Thursday, March 12, 2026

Monday, January 9, 2023

 Monday, January 9, 2023

  I woke up feeling sad. I finally figured out what I could do about that. I use Vipassana to help myself, and I teach it to others. It is surprisingly effective. I often sit with my hatred of some feeling I don't like, dealing with aversion. But Buddhism teaches that craving is as much of a problem. Through S.N. Goenka, I learned that aversion was as much an issue as craving. They both indicate a feeling of dissatisfaction. Things happen that we don't want, and something we do want doesn't happen. I turned my attention to craving.

     I released anything negative about a craving for recognition for my work. It's easy to learn and teach, and often not just effective, but surprisingly so. It is painful that something so simple and cheap doesn't get into the schools. If a few teachers tried it and found it effective, they'd pass it on to other teachers. My work would be done. But this is not in the cards. And I am incapable of energetically pursuing that end. Why would I expect the work to be known if I'm unwilling to put myself out there in full force? I released anything negative about this craving and kept anything positive or anything I still needed. Nice!

   I had an appointment with Adolescent D at 2 p.m. I gave him a menu of activities to work on. He chose to practice the visual perception exercise. I form the letters slowly on the Zoom whiteboard, and he follows my lead, 'writing' the letters with his fingertip on his desktop. The last time we did this, I used cursive and manuscript letters. He said he wanted print because he didn't use cursive. The purpose of the activity is visual perception, deepening the imprint of the letters in his nervous system for improvement in letter perception. We tried both. He felt the print had a more significant impact. That's what we worked with.   

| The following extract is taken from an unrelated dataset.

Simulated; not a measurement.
{"formula": "CaNiGa6", "space_group": "P4/mmm", "property": "surface energy and work function", "of": {"face": "(0 0 1)", "terminations": ["Ca, with Ga at 1.21 Å beneath it as cut", "Ga, with 2 Ga at 1.52 Å beneath it as cut"]}, "method": {"name": "r²SCAN on a slab", "program": "dft", "known_error": "In our r²SCAN tests, work functions were 0.2 eV too low on average and up to 0.7 (37 faces of 16 crystals), and five elements' mean surface energies within 21% of measurement; compounds' are untested."}, "notes": ["The surface stress is rough: in our test on one face of a metal, it went from 0.8 to 1.9 N/m with the mesh and the thickness.", "The cut breaks 45.8 Ca–Ga (3.19 to 3.43 Å) and 5.7 Ga–Ga (2.41 Å) bonds per nm², for the two new faces together.", "The slab's two sides differ, so its energy and stress are their means, and any pair of numbers is in the order of the terminations.", "The slab is bare and stoichiometric. A learned potential (PET-OMat) chose its cut and starting positions, from which r²SCAN relaxed it, with its middle held. A reconstruction may have been missed, and no other thickness was tried."], "values": {"mean_surface_energy_J_per_m2": 1.08, "work_function_eV": [2.67, 4.73], "mean_tensile_surface_stress_averaged_over_directions_N_per_m": 1.7, "outer_atoms_move_out_from_slab_middle_A": [{"Ca": -0.44}, {"Ga": 0.35}]}, "structure": {"cell": {"a": 4.18, "c": 8.065}, "sites": [["Ca", "1a", 0, 0, 0], ["Ni", "1b", 0, 0, 0.5], ["Ga", "2h", 0.5, 0.5, 0.1496], ["Ga", "4i", 0, 0.5, 0.3377]], "relaxed_in": "r²SCAN", "starting_structure": "a calculated one from the Open Quantum Materials Database", "slab": {"atoms": 16, "thickness_A": 16.1, "surface_cell": {"a": 4.18, "b": 4.18, "gamma": 90.0}}}, "ground_state": {"method": "r²SCAN", "program": "dft", "energy_above_hull_meV_per_atom": 3, "magnetic_order": "none"}, "notes_on_the_results": {"notes": ["Another cut of this face gives 0.98 J/m²."]}, "run_times": {"this_property": ["The learned potential PET-OMat, first guess at the structure, which DFT may not use (8 atoms): 11 s on 4 vCPUs (AMD EPYC).", "The learned potential PET-OMat, screening and relaxations of candidate slabs, 3 runs (at most 112 atoms): from 30 s (1 face) to 4.9 min (12 faces) on 16 vCPUs (AMD EPYC), summing to 6.1 min.", "r²SCAN relaxation in a fixed cell, 4 runs (cell with vacuum): from 16 s (16 atoms, 81 k-points, 5 steps) to 49 s (32 atoms, 36 k-points, 6 steps) on 16 vCPUs (AMD EPYC), summing to 2.3 min.", "r²SCAN single point, 4 runs: from 18 s (16 atoms, 819 k-points) to 42 s (32 atoms, 65 k-points, cell with vacuum) on 16 vCPUs, summing to 2.2 min.", "r²SCAN single point, 4 runs: from 44 s (8 atoms, 1,521 k-points) to 96 s (8 atoms, 1,495 k-points) on 4 vCPUs (Intel Xeon), summing to 4.4 min.", "Together these used 3.1 vCPU-hours.", "These runs were for 4 cuts of its faces together."]}}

   Then, we switched to reading passages. He read third-grade material with great accuracy and speed. He started off well. Then he hit a word he had difficulty with. I am trying to remember if he recognized he had misread it or if I told him. Either way, his reading accuracy fell off dramatically after that. It was clearly a psychological response. I worked to help him calm himself. It's clear by now he can read, but he still has to use conscious effort. It doesn't just happen as it does for a good reader. "Just happening" full automaticity is on the horizon now, given all his progress. He went back to reading and made a conscious effort to pay attention to the letters in the words as he read. Wow! He decoded one-word syllable by syllable. He made me a very happy teacher.

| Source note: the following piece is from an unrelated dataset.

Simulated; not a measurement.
{"formula": "CuNi3S8", "space_group": "R-3", "property": "magnetic ground state among collinear orders", "method": {"name": "r²SCAN", "program": "dft", "known_error": "On metals of V to Ni other than oxides and halides in our tests, it told rightly whether a magnet has a net moment or is an antiferromagnet in 82 of 96, made strong magnets' net moments 14% too large on average, and gave moments to 13 of 22 that have no magnetic order. Its competing phases and elements may have used any of our builds. Put on one zero, their energies agreed within 0.13 meV per atom in nine of ten, but about one magnetic run in fifty ended in another state."}, "notes": ["The moments are spins alone, and a site's is that within a sphere whose radius is about 0.4 of its atom's shortest bond.", "A label such as S1 counts that element's sites, in the structure's order.", "The polarisation is averaged over about 0.1 eV.", "Moments that are too large can reverse the polarisation's sign, as they do in iron.", "In our tests r²SCAN made most magnetic metals' net moments too large, a few by over half. A weak moment can be several times too large, and even a large one may not be real.", "Without a U, r²SCAN can turn an insulating sulfide or selenide with moments into a metal, as r²SCAN did GaV₄S₈ in our tests, though most such metals had no gap in HSE06 either."], "caution": "Some of these results are doubtful; see the notes after them.", "values": {"magnetic_order": "ferrimagnetic", "kind_of_order_is_decided_in_this_method": false, "net_moment_μB_per_formula_unit": 1.56, "magnetisation_T": 0.098, "site_moments_μB": {"Cu": -0.04, "Ni": [1.25, -1.24], "S1": 0.05, "S2": [0.07, 0.0]}, "spin_polarisation_at_fermi_level_percent": 50, "list_of_orders": [{"order": "the ground state's order (spins opposed in 2/3 of the Ni–Ni pairs at 4.04 Å and none at 5.71 Å)", "energy_meV_per_magnetic_atom": -45}, {"order": "spins opposed in half of the Ni–Ni pairs at 4.04 Å and 2/3 at 5.71 Å", "energy_meV_per_magnetic_atom": -6.1}, {"order": "parallel spins", "energy_meV_per_magnetic_atom": 0}, {"order": "spins opposed in half of the Ni–Ni pairs at 4.04 Å and all at 5.71 Å", "energy_meV_per_magnetic_atom": 0.7}]}, "structure": {"cell": {"a": 8.074, "c": 9.856}, "sites": [["Cu", "3a", 0, 0, 0], ["Ni", "9e", 0.5, 0, 0], ["S", "6c", 0, 0, 0.3946], ["S", "18f", 0.027, 0.2665, 0.8664]], "relaxed_in": "r²SCAN", "starting_structure": "a calculated one from the Materials Project"}, "ground_state": {"method": "r²SCAN", "program": "dft", "energy_above_hull_meV_per_atom": 5}, "notes_on_the_results": {"notes": ["By their coarse meshes of k-points, the list's energies can be several meV off.", "The magnetic order is undecided, since most of the net moment is that of Ni spins, alone or in chains or layers, on which the other spins' couplings largely cancel, and no order was obtained that differs only in that these alternate. The values are for the one that ends lowest. Spins are opposed in 2/3 of the Ni–Ni pairs at 4.03 Å and in none at 5.70 Å.", "This is the lowest state found from six collinear starts. The list's distances and energies, per Ni, are from rougher runs with fewer k-points, on the structure relaxed from parallel spins. With the two compared states relaxed and with the full k-points, this state lies 47 meV per Ni below parallel spins. The list leaves out further states, from +5.9 up.", "By our own fit to the orders' energies, the Ni–Ni pairs at 4.04 Å favour opposed spins, yet this order has 1/3 of them parallel. So a non-collinear order, which this search leaves out, is likely to be lower.", "In its magnetic order, a distortion strains the crystal by up to 0.3%, which is averaged out in the structure that is given."]}}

   His mother told me he bought him a book for Christmas, "Investing for Young Adults." He said he was interested in learning more about it. This is the first time he ever received a book as a gift. The boy is fifteen years old. Before this, it would have been like giving a print book to a blind person. It would have been cruel. His mother was thrilled to see his response. First, he could read the title. Second, he was thrilled to get this book. I proposed we work on it together. He was open to that.

   At four, I had the M & W sisters. I still needed something to work on with sixth-grade W. I needed to know from her or her teacher what she needed help with. I worked with second-grade M on math. She still has trouble keeping the regrouping procedures with addition and subtraction apart. I don't understand why she has this problem. I had tried various approaches, including the "Do what I tell you to do;" method used when I was in school. I used expanded notation and laid the problem out with realia. Nothing gets in. Given 72+ 88=, she will add the tens column up first. She will write the 5 in the tens column and the 1 (from 15) above the one's column. It's not that she can't do expanded notation.

   When I asked her what her teacher did in math today, it was expanded notation. She didn't remember the word for it and wrote out 536= 500+30+6. Perfect!  

   I didn't watch any TV tonight. I couldn't find anything as soul-satisfying as the jazz on HPR. I did some work on the updates. That also felt good.